BOULDER — Blending a passion for recreation and a talent for marketing has kept Julia M. Wieck in business for almost two decades. Her Boulder-based company, Tonic Marketing Inc., focuses on helping businesses in the recreation industry thrive.

As an avid trail runner, skier and cyclist in addition to being a seasoned marketing professional, Wieck takes the tip “Write what you know” literally. Her team of 11 brings similar backgrounds.

“They’re experts at their jobs and have a passion for recreational activities,” said Wieck, who races with Boulder Orthopedics Cycling Team in her free time. “We know our customers’ products and what their clients are wanting.”

Having first-hand experience with a client’s specific equipment, services and products gives Tonic’s team an edge when it comes to marketing, she explained, adding that gardening and drinking beer are as recreational as downhill skiing.
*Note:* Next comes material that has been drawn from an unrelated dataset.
Computed values

We ran GW (G0W0@r2SCAN) on Al<sub>2</sub>PbZrO<sub>6</sub> in R3 and found that its theoretical E<sub>g</sub>^dir is 5.388 eV and its median photon energy hν for optical transitions is 10.16 eV. We ran GGA-PBEsol on TaMn<sub>2</sub>Ga in P4/mmm (under biaxial strain of +1.2% in the (001) plane) and found that its orbital moment of the most magnetic element is 0.038 μB, its strain energy E<sub>s</sub> is 3.263 meV atom⁻¹ and its avg. in-plane stress (+ = tension) is 2.831 GPa. When ordered Sn<sub>2.5</sub>Ge<sub>0.5</sub>C<sub>2</sub> in Cm is calculated with GGA-PBEsol, the volume per atom is 17.6 Å^3/atom. We ran r²SCAN on RuPd8 in I4/mmm (remark: doubtful: two programs disagree under PBEsol) and found that its net spin moment is 0.66 μ_B/atom. When Bi<sub>3</sub>GaS<sub>3</sub>Te<sub>3</sub> in Pm (under biaxial strain of +2.4% in the (001) plane, other dimensions fixed) is calculated with evGW0@r2SCAN, the theoretical E<sub>g</sub>^dir is 1.409 eV and the median photon energy hν for optical transitions is 3.693 eV. When UCoP<sub>2</sub> in I4/mmm is calculated with HISS, the density of states N(E) averaged over approximately E<sub>F</sub> ± 0.2 eV is 0.358 states/eV per atom, the spin polarisation of the electronic states near the Fermi level is -43.40 % and the largest atomic spin magnetic moment is 1.753 μB. We ran HSE on Sr<sub>2</sub>Hg<sub>2</sub>InGa<sub>5</sub> in C2 and found that its density of states N(E) averaged over approximately E<sub>F</sub> ± 0.2 eV is 0.238 states/eV per atom. We ran r²SCAN on BaAg<sub>2</sub>Pd in Cmcm (under biaxial strain of +1.6% in the (100) plane) and found that its density of states N(E) averaged over approximately E<sub>F</sub> ± 0.2 eV is 0.348 states/eV per atom, its strain energy E<sub>s</sub> is 1.937 meV atom⁻¹ and its avg. in-plane stress (+ = tension) is 0.908 GPa. When Ag4SnBi in F-43m is calculated with r²SCAN, the lattice constant a is 7.982 Å, the density is 9.915 g cm⁻³ and the average nearest-neighbor distance is 2.982 Å. When HfMoCN in P3m1 is calculated with OFR2 (remark: doubtful: it includes the strain energy of another functional's geometry), the formation energy is -0.59 eV/atom. We ran MACE-MPA-0 (machine-learned potential) on Ru<sub>5</sub>Ni<sub>2</sub>Si<sub>2</sub>Ge<sub>2</sub> in P3m1 and found that its modulus of rigidity (Hill average) is 33.58 GPa, its Hill-averaged Young's modulus is 95.89 GPa, its elastic constant C<sub>11</sub> is 325.8 GPa, its elastic constant C<sub>12</sub> is 230.6 GPa, its elastic constant C<sub>13</sub> is 144.7 GPa and its elastic constant C<sub>33</sub> is 313.3 GPa. When BeZn<sub>3</sub>TeS<sub>3</sub> in R3m is calculated with GGA-PBEsol, the volume per atom is 19.8 Å^3/atom. We ran PET-MAD-S 1.6 (machine-learned potential) on Y<sub>3</sub>GaAl<sub>3</sub>P<sub>7</sub> in R3m and found that its volume per atom is 24.8 Å^3/atom. When Pb<sub>7</sub>SnSe<sub>8</sub> in Fm-3m (under biaxial strain of +1% in the (001) plane) is calculated with HSE, the theoretical E<sub>g</sub>^dir is 0.425 eV, the strain energy E<sub>s</sub> is 2.315 meV atom⁻¹ and the avg. in-plane stress (+ = tension) is 1.281 GPa. When Al<sub>2</sub>SiO<sub>5</sub> in Cmcm is calculated with MACE-MPA-0 (machine-learned potential), the modulus of rigidity (Hill average) is 118.5 GPa, the Hill-averaged Young's modulus is 301.9 GPa, the Poisson's ratio from the Hill-averaged bulk and shear moduli is 0.273, the polycrystalline P-wave velocity is 10.35 km/s, the polycrystalline transverse sound velocity is 5.782 km/s and the Debye temperature from elastic constants is 905.3 K. Measurements on Al2SiO5 (Pnma) find a Debye temperature of 900 K (calorimetric, adiabatic calorimetry below about 20 K). Measurements on Al2SiO5 (andalusite, Pnnm) find a longitudinal speed of sound of 9.668 km/s (single crystal, 298 K, Hill average from single-crystal elastic constants, Brillouin scattering) and a transverse speed of sound of 5.651 km/s (single crystal, Voigt average from single-crystal constants, Brillouin scattering). Measurements on Al2SiO5 (sillimanite, Pnma) find a shear modulus of 91.5 GPa (single crystal, 298 K, isotropic aggregate value), a Young's modulus of 236 GPa (single crystal, isotropic average) and a Poisson's ratio of 0.2705 (single crystal, isotropic average). When C7H6N4O in P-1 is calculated with rVV10 (remark: doubtful), the conduction-band effective mass is 5.49 m_e. When C<sub>2</sub>H<sub>6</sub>Cl<sub>5</sub>TaTe in Cmc2<sub>1</sub> (at 1 GPa) is calculated with rVV10 (remark: without LO-TO splitting), the top zone-centre optical mode is 3107 cm^-1. We ran r²SCAN on PdCo<sub>7</sub>Ge<sub>4</sub> in P-3m1 (remark: doubtful: it includes the strain energy of another functional's geometry) and found that its formation energy is 0.03 eV/atom. We ran OFR2 on 3R delafossite YCuO<sub>2</sub> (under biaxial strain of +1% in the (0001) plane) (remark: doubtful) and found that its harmonic mean of the directional hole effective masses is 2.389 m_e. When L12 Mn3Ge in Pm-3m is calculated with GGA-PBEsol, the density of states N(E) averaged over approximately E<sub>F</sub> ± 0.2 eV is 1.125 states/eV per atom, the average Fermi velocity is 1.858 10⁵ m/s, the spin polarisation of the electronic states near the Fermi level is 62.01 %, the modulus of rigidity (Hill average) is 68.27 GPa, the Hill-averaged Young's modulus is 185.3 GPa and the elastic constant C<sub>11</sub> is 245.1 GPa. When Zr<sub>2</sub>NiGeSi in C2/m (under biaxial strain of +2.4% in the (001) plane, other dimensions fixed) is calculated with SevenNet-l3i5 (machine-learned potential), the strain energy E<sub>s</sub> is 18.79 meV atom⁻¹ and the avg. in-plane stress (+ = tension) is 7.127 GPa. When Ga<sub>2</sub>In<sub>2</sub>P<sub>3</sub>As in I-4m2 is calculated with r²SCAN, the volume per atom is 23.6 Å^3/atom. We ran r²SCAN on MgMn<sub>2</sub>O<sub>3</sub> in C2/m and found that its volume per atom is 10.4 Å^3/atom. When Mo<sub>3</sub>VS<sub>8</sub> in P-6m2 (at 3 GPa) is calculated with PBEsol+DMFT, the theoretical electronic band gap is 0.00 eV. We ran r²SCAN on Rh<sub>5</sub>TlAl<sub>4</sub> in P4/mmm (shear strain of +1.2% between the [100] and [001] directions) and found that its average nearest-neighbor distance is 2.584 Å, its minimum first-shell distance around Tl is 2.906 Å and its maximum distance from Tl to its first-shell neighbors is 2.985 Å. When SiS (silicon monosulfide) in Imma is calculated with r2SCAN+rVV10, the theoretical E<sub>g</sub>^dir is 0.369 eV. We ran GGA-PBEsol on Sr<sub>2</sub>LuNbO<sub>6</sub> in C2/m and found that its harmonic mean of the directional hole effective masses is 0.851 m_e, its modulus of rigidity (Hill average) is 72.53 GPa, its Hill-averaged Young's modulus is 187.8 GPa, its Poisson's ratio from the Hill-averaged bulk and shear moduli is 0.294 and its polycrystalline P-wave velocity is 6.160 km/s. When C2H6Zn in P21/c (at 8 GPa) is calculated with mTASK, the harmonic mean of the directional hole effective masses is 1.425 m_e. We ran WC on Ba<sub>3</sub>Sc<sub>2</sub>HfO<sub>9</sub> in P-3m1 (under biaxial strain of +1% in the (0001) plane) and found that its density of states N(E) averaged over approximately E<sub>F</sub> ± 0.4 eV is 0.806 states/eV per atom. We ran r²SCAN on ScHfGa<sub>4</sub> in F-43m (using the ScHfAl<sub>4</sub> cell parameters) and found that its density of states N(E) averaged over approximately E<sub>F</sub> ± 0.2 eV is 0.354 states/eV per atom. When SiC<sub>2</sub>N<sub>4</sub> in Pn-3m (under biaxial strain of +3% in the (001) plane) is calculated with vdW-DF2 (remark: doubtful), the harmonic mean of the directional hole effective masses is 0.942 m_e. When Ni<sub>5</sub>Ge in C2/m (using the Pd<sub>5</sub>Ge cell parameters) is calculated with r²SCAN, the average nearest-neighbor distance is 2.463 Å and the average distance from the Ni site to the atoms in its nearest-neighbour shell is 2.786 Å.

As a full-service marketing company, Tonic works nationally with companies such as Outward Bound West and Werner Paddles on everything from branding to website development.

Since starting her business under the Tonic name in Colorado in 1993, Wieck estimates that she has worked with about 150 clients.

Prior to 1993, she worked with the Goodwill Games in Seattle, Big Sky Resort in Montana and as an independent public relations consultant.

“I was doing a lot of PR and visiting Boulder regularly with a lot of the recreational magazines in the area,” she said. Wieck shared office space with Outside Magazine once she made the leap and moved to Boulder.

Now Tonic works with eight to 15 clients at a time, and business is on the upswing.

“We’re pretty right on course with the economy now after the drop in 2007,” Wieck said, adding that 2011 was her best year yet.

“From 2012 to 2011 we had a 30 percent increase in business, and I expect to have the same thing happen for 2012.

“Clients seem to be sending more work our way since this summer.”

E-commerce is in highest demand for Tonic customers now, she said.

“We’re just in the process of launching e-commerce for Lombardi Sports, a family-owned company in San Francisco,” Wieck said.

To differentiate the company from its large national competitors, Tonic is building a website that shows how connected to the community it is and things they offer locally such as free yoga classes and free bike-riding weekends.

“Brand essence is something that will evoke an emotion. It’s what you feel when you think of a company,” she said. “We work with a number of exercises to see if a company’s brand is sending a consistent message.”

One exercise has staff and consumers each coming up with 10 adjectives to describe the brand. “If they’re different, there’s a disconnect between the owner and the customers,” Wieck said.

She relates her own company’s name — Tonic — as a description of what customers can expect.

“Tonic is effervescent, and that’s what my team is: Fresh, light, fun and refreshing.”

Sometimes Tonic assigns exercises to help clients find basic ways to grow their businesses.

“I asked one woman to write down everyone she’d seen, how they found her and how she found them and then to look for a pattern,” Wieck said. “It sounds obvious but it makes people accountable with completing a task.”

Evaluating the relationship of a company’s elevator pitch, what it sells, what it communicates to consumers and how well consumers get the message serves as another tactic in firming up a company’s marketing efforts, Wieck said.

“Often people are overly verbose with (website) copy,” she said. “They’re fearful so they put everything up.”

She reminds clients that a picture can be worth a thousand words.

Assessing a company’s current marketing tactics can uncover which strategies work best in spite of what current trends are.

“In one case we didn’t feel that social media was the best for a company and that traditional press releases were better because of their older clientele and budget.”

Tonic Marketing recently relocated to an office at 777 Pearl St.